No statistical basis to ‘crime wave’

Govt has taken steps to mitigate crime rate :

There is “no crime wave” in the country according to available statistics. The government has initiated a number of projects to minimise crimes committed in post- conflict times, Defence and Urban Development Ministry Secretary Gotabhaya Rajapaksa said.















Mr.Gotabhaya Rajapaksa

He said when the reports of several media organisations are considered, it seems they attempt to highlight there is a crime wave. This is baseless when the crime related statistics are analyzed.

The Defence Secretary made these observations at the seminar ‘Crime, Corruption and National Security’ on the role of the mass media in raising public awareness on the prevention of crime and corruption and on national security, at the Information Department auditorium yesterday.

The Defence Secretary said the number of crimes reported in 2011 was 54,521.

“The number of crimes reported so far this year is 30,328 and it is anticipated that 2012 will have the same crime rate as last year.”

He pointed out the crime rates were 48,264 and 57,000 in 1990 and 1997.

Defence Secretary Rajapaksa said the crime rate rose to 60,161 in 2006. He said the crime rate as a percentage over the preceding year increased by 19 percent in 1994. “But the same rate as a percentage to the previous year dropped by 13.7 percent in 2009.”

The Defence Secretary said when these fluctuations of the crime rates are considered one should not forget the increase in the population.

He said in addition one also should not forget the fact that after the elimination of terrorism in 2009, all crimes committed in the North and East Provinces that were not accounted for previously were included in the present statistics.
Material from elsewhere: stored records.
Calculated properties

Within r2SCANh, ScMoO4 [P-1] (no spin) is found to have a computed smallest direct band-gap energy E$_g$,dir of 1.77 eV and a density of 4.99 g/cm³.
Within r2SCAN+U, monoclinic Bi$_2$MnPdO$_6$ [C2/c, No. 15] (remark: without scattering by spins) is found to have a lattice thermal conductivity along the a axis at 300 K from the Boltzmann transport equation with r2SCAN+U of 2.76 W/(m·K), a r2SCAN+U phonon thermal conductivity in the b direction at 300 K from the Boltzmann transport equation of 2.49 W/(m·K), a κ$_{ph}$ ∥ c (300 K, BTE, r2SCAN with Hubbard U) of 2.93 W/(m·K), a largest eigenvalue of κ$_{lat}$ (r2SCAN+U, phonon BTE, T = 300 K) of 2.93 W/(m·K) and an average lattice thermal conductivity of the isotopically pure crystal at 300 K (BTE, r2SCAN+U) of 2.73 W/(m·K).
monoclinic TaSe$_4$ [C2/c, No. 15] was studied in r2SCAN+rVV10, where its ΔE$_f$ equals -0.57 eV/atom.
CaTa4O11 [P6322] was studied in r2SCAN+rVV10, where its net spin moment equals 0.00 Bohr magnetons per atom.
DFT results

- Cu3Ge2Si3P6(110) surface (space group I-43m): r2SCAN meta-GGA surface energy 1.0 J/m2
- FeCrWO6 (space group P312): r2SCANh net moment 0.2 μB/atom
- Sc3S4 (space group I4/mmm): r2SCAN meta-GGA energy of formation -2.2 eV/atom
- ordered In2Zr0.5Ti0.5Se5(001) surface (space group P1): r2SCAN+rVV10 surface energy 0.3 J/m2
- Ca6Mg2O (space group Fm-3m): r2SCAN meta-GGA volume 30 Å³/atom
- LiTaIrGa (space group F-43m): r2SCAN+rVV10 volume 14 Å³/atom
- In3AlN4 (space group Cm): r2SCAN+rVV10 energy of formation -0.5 eV/atom
- Mg2W3O8 (space group Cm): r2SCAN meta-GGA energy of formation -2.4 eV/atom
- (NF4)(BF4) (space group P-43m): r2SCAN+rVV10 net moment 0.0 μB/atom
- alpha-Bi2Te3, temperature: 300, bands: hse06, carriers: holes, doping: 19: AMSET without the carriers' screening of phonons (r2SCAN's bands fitted to HSE06's, with spin-orbit coupling) share of polar phonons in the pure crystal's scattering of holes at 300 K 87 %, rate at which polar phonons scatter holes in the pure crystal at 300 K 42.3 per ps, conductivity with 10¹⁹ holes per cm³ at 300 K by AMSET 286 S/cm, Seebeck coefficient with 10¹⁹ holes per cm³ at 300 K by AMSET 216 μV/K
- Y3InSe6 (space group Cmc2_1): r2SCAN+rVV10 net moment 0.0 μB/atom
- Pd5GaAs(201) surface (space group P4/mmm): r2SCAN meta-GGA surface energy 1.4 J/m2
Calculated properties

- LaNi2PC in Cmcm: AM05 density of states within about 0.2 eV of the Fermi level 0.809 states/eV per atom
- AgZrSe2 in P-3m1: r2SCAN-L density of states within about 0.2 eV of the Fermi level 0.482 states/eV per atom, mean Fermi velocity 4.409 10⁵ m/s
- CaLaNiCu in Amm2, -3% uniaxial strain along [001]: r2SCAN density of states within about 0.2 eV of the Fermi level 0.715 states/eV per atom, mean Fermi velocity 3.562 10⁵ m/s, energy relative to the unstrained cell 2.167 meV/atom, uniaxial stress, positive in tension -1.081 GPa
- Ta2RuV2N5 in P3m1: PBEsol density of states within about 0.2 eV of the Fermi level 0.362 states/eV per atom
- YRuRh2C in P4/mmm: LDA density of states within about 0.2 eV of the Fermi level 0.647 states/eV per atom
- CaCu3Si in I4mm: mBEEF density of states within about 0.2 eV of the Fermi level 0.401 states/eV per atom
- Ni3AuSn2 in P6/mmm: HSE06 density of states within about 0.2 eV of the Fermi level 0.407 states/eV per atom
- Zn3In in I4/mmm, on the lattice of Pd3In: WC density of states within about 0.2 eV of the Fermi level 0.289 states/eV per atom
- MgScIrNi in F-43m: WC density of states within about 0.2 eV of the Fermi level 0.377 states/eV per atom, mean Fermi velocity 4.190 10⁵ m/s
- Ti3Ir2PdGaAl2 in Amm2: r2SCAN density of states within about 0.2 eV of the Fermi level 0.264 states/eV per atom
- CdY4Zn2Al in R-3m: LDA density of states within about 0.2 eV of the Fermi level 0.923 states/eV per atom
- CaCo2SiSb in I4mm, +1.2% biaxial strain in the (001) plane: rMS-RPBEl density of states within about 0.2 eV of the Fermi level 0.595 states/eV per atom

* GeSiO4 (P312): LAK (remark: doubtful: it includes the strain energy of another functional's geometry) formation enthalpy -2.38 eV/atom
* Mo₂W₂S₇Se (Pm, #6): PBE+D3(BJ) formation enthalpy -0.94 eV/atom
* Sn₃CdO₄ (Pmm2, #25): r²SCAN+rVV10 (remark: doubtful: it includes the strain energy of another functional's geometry) formation enthalpy -1.33 eV/atom
* LiHS (Pcca, #54): SevenNet-0 (machine-learned potential) formation enthalpy -0.79 eV/atom; vs lab value: LiHS (phase not stated): formation enthalpy -254.4 kJ/mol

He said no criminal gets government protection and the government has taken many steps to mitigate the crime rate.

The Defence Secretary said all armed groups in North and East were disarmed after the elimination of terrorism.

“After considering numerous complaints on forceful occupation of homes by others, the government successfully intervened to redress these issues. The issue of the underworld too was solved.” Defence Secretary Rajapaksa observed that if there is a crime wave, everybody should be affected by it like in the days when people suffered from a fear psychosis about bomb blasts. Members of the same family did not travel together in a bus for fear of bomb blasts. “But such a situation does not prevail any more in the country,” he said.

He said at a time when peace and normality is being established, the country developing, tourism industry taking off and foreign investment flowing, the media also should have a sense of responsibility when they report on crime lest they damage the image of the country as well as create an undue fear among society. Mass Media and Information Minister Keheliya Rambukwella and Information Department Director General Prof Ariyaratne Athugala also spoke.

Media Centre for National Security Director General Lakshman Hulugalla was also present. The event was organized by the Information Department and Media Centre for National Security.